Another renovation followed in 1989, when a health club and indoor swimming pool were added. The most recent restoration was in 2017.
Château Laurier, Ottawa
Built in tandem with Ottawa’s downtown Union Station between 1909 and 1912, the Château Laurier was built by Canada’s Grand Trunk Railway, which later merged into the Canadian National Railways. The hotel was named after Prime Minister Wilfrid Laurier, who supported its construction.
Although it looks French from the outside, the interior of the hotel is more English or Scottish. Until a restoration in the 1980s, the lobby featured dark-oak panelling and a railed gallery overlooking the double-height space and trophies of the hunt.

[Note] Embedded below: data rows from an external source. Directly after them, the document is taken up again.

Calculated properties

PBE predicts that TaIr2NiSi4 (space group Pm) has a density of 10.71 g/cc, an average nearest-neighbor distance ⟨d_NN⟩ of 2.365 Å, a lattice constant a of 4.781 Å, a b-axis lattice constant of 3.762 Å, a unit cell dimension c of 6.419 Å and a β angle of the conventional unit cell of 98.71 °.
PBEsol gives CrVAs2 (space group P-3m1) an electronic density of states near the Fermi level (within about 0.2 eV) of 0.712 states/eV per atom, an average electron speed at the Fermi level of 2.517 10⁵ m/s, a DOS spin polarization near E_F of 2.26 % and a largest on-site spin moment of 2.284 μB.
r2SCAN gives NaInPI (space group R3m) a hole effective mass m_h* harmonically averaged over directions of 0.345 mₑ.
MACE-MPA-0 (machine-learned potential) predicts that Hf2MoTiO8 (space group Pm) (remark: not the ground state) has a mean atomic volume of 11.3 Å3/atom.
PBE predicts that RbKCd2F6 (space group Fm-3m) (remark: doubtful) has a hole effective mass m_h* harmonically averaged over directions of 0.966 mₑ.
LDA gives PdNi (space group R-3m) (biaxial ε_∥ = -2%, (0001) plane) a mean atomic volume of 12.1 Å3/atom.
PBEsol predicts that Cr2Tl (space group I4/mmm) (biaxial ε_∥ = +1.5%, (001) plane) has an electronic density of states near the Fermi level (within about 0.2 eV) of 0.955 states/eV per atom, an average electron speed at the Fermi level of 2.907 10⁵ m/s, a strain energy per atom of 3.808 meV per atom and a mean in-plane stress σ_∥ (positive = tensile) of 2.831 GPa.
SevenNet-0 (machine-learned potential) gives Ba3Zr2HfO9 (space group P4/mmm) a formation energy from the elements of -3.32 eV atom⁻¹.
GLLB-SC gives GeSiO4 (space group C2221) a hole effective mass m_h* harmonically averaged over directions of 2.559 mₑ.
LDA gives AgCrSeTe (space group R3m) (biaxial ε_∥ = +3%, (0001) plane) a net magnetization of 0.75 μB/atom.
PBEsol predicts that ScInN2 (space group P-6m2) has a mean atomic volume of 13.9 Å3/atom.
PBE predicts that YGaO3 (space group R-3c) (at the lattice parameters of YAlO3) has an electron effective mass m* of 0.59 mₑ.
PBE predicts that Ta3SbSe10 (space group P4mm) has an electronic density of states near the Fermi level (within about 0.4 eV) of 0.408 states/eV per atom.
HSE06@PBE predicts that InGaAlN3 (space group Cc) has a computed E_g (direct) of 2.871 eV.
PBE predicts that CdZn3O4 (space group Cm) (under 12 GPa) has a lattice constant a of 11.96 Å, a b-axis lattice constant of 3.267 Å, a unit cell dimension c of 5.643 Å, a density of 6.264 g/cc, an average nearest-neighbor distance ⟨d_NN⟩ of 1.973 Å and a shortest Zn nearest-neighbour distance of 1.932 Å.
PBE gives In2AlP2As (space group Imm2) (-3% [010] uniaxial strain) a mean atomic volume of 25.1 Å3/atom.
PBEsol gives HfTiSiGe (space group Pmm2) an electronic density of states near the Fermi level (within about 0.2 eV) of 0.527 states/eV per atom.
SevenNet-l3i5 (machine-learned potential) predicts that CoPtNi6 (space group P4/mmm) has a mean atomic volume of 11.5 Å3/atom.
PBEsol predicts that B2NAs (space group P3m1) (at the lattice parameters of B2NP) has an average nearest-neighbor distance ⟨d_NN⟩ of 1.667 Å and an As-site bond length averaged over the 4 nearest neighbours of 1.909 Å.
PBE+U predicts that GdAg3B (space group Pm-3m) (remark: doubtful) has an electronic density of states near the Fermi level (within about 0.2 eV) of 0.411 states/eV per atom and a DOS spin polarization near E_F of 40.41 %.
GFN1-xTB (tight binding) predicts that a 2D sheet of Si3C5 (biaxially strained in plane by +0.8%) has a strain energy per atom of 1.500 meV per atom and a mean in-plane 2D stress (positive = tensile) of 1.757 N/m.
PBE+D3(BJ) predicts that LiAgSe (space group P4/nmm) (biaxial ε_∥ = +2%, (001) plane) has a mean atomic volume of 17.7 Å3/atom.
r2SCAN predicts that V3GeN (space group Cmcm) (under 7.5 GPa) has a maximum distance from Ge to its first-shell neighbors of 2.531 Å and a relative volume variation of -3.346 %.
PET-OMAD-S (machine-learned potential) gives YTe (space group P-6m2) a mean atomic volume of 28.3 Å3/atom. In the lab, YTe (Fm-3m) shows a volume of 28.57 Å³/atom (diffraction).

An east wing was added in 1929, adding 240 rooms to the hotel. An Art Deco-style swimming pool and spa were added the following year.
The hotel was the place to be and be seen in those years. Richard Bedford Bennett, a native of New Brunswick, lived in the Château Laurier during his stint as prime minister from 1930 to 1935. The Canadian Broadcasting Corporation’s English- and French-language radio stations operated out of the hotel’s top floors from 1924 to 2004.
Given its proximity to Parliament Hill, the American Embassy and other government buildings, and the fact that it has hosted many political meetings over the years, the hotel is sometimes referred to as “the third chamber of Parliament”.
Fort Garry Hotel, Winnipeg
Also built by the Grand Trunk Railway, the Fort Garry Hotel was the largest building in Winnipeg, Manitoba when it opened in 1913. The architecture was inspired by the Château Laurier as well as the Plaza Hotel of New York, which had been built six years earlier.
Canadian National Railways took over the hotel when it acquired the Grand Trunk Pacific Railway in 1920. The prominent John Draper Perrin family of Winnipeg bought it in 1979. It was later operated by a Quebecer hotelier. Now it is an independent hotel again.
Royal York, Toronto
Built across the street from Toronto’s Union Station, the Royal York was the tallest building in the British Empire when it opened its doors in 1929. It was state-of-the-art. The hotel had ten elevators to reach all 28 floors. All 1,048 rooms were equipped with radios and private showers. Amenities included a concert hall and a golf course. Opening night, on June 11, 1929, was the city’s most exciting social event of the year.
The hotel was modernized in the early 1970s. The marble pillars in the lobby were covered with wood panelling, contemporary wall lamps were added and the rugs were replaced with carpet.
Some of these changes were reversed in the late 1980s, when the Royal York underwent a $100-million restoration. A health club and pool were also added. The hotel’s in-house nightclub, the Imperial Room, was converted into a ballroom and meeting hall.
The Bessborough, Saskatoon
The Bessborough (or “Bess”) in Saskatoon, the largest city of Saskatchewan, was built by the Canadian National Railway in the early 1930s. Deliberately resembling a Bavarian castle, the hotel was named after the governor general of Canada at the time, Sir Vere Ponsonby, the Earl of Bessborough.
The Depression delayed the hotel’s opening until 1935. It was hailed as a sign of progress for what was still a relatively small city at the time. A railway hotel put Saskatoon on the map.
A $9-million restoration was completed in 1999 to return many of the hotel’s historical features.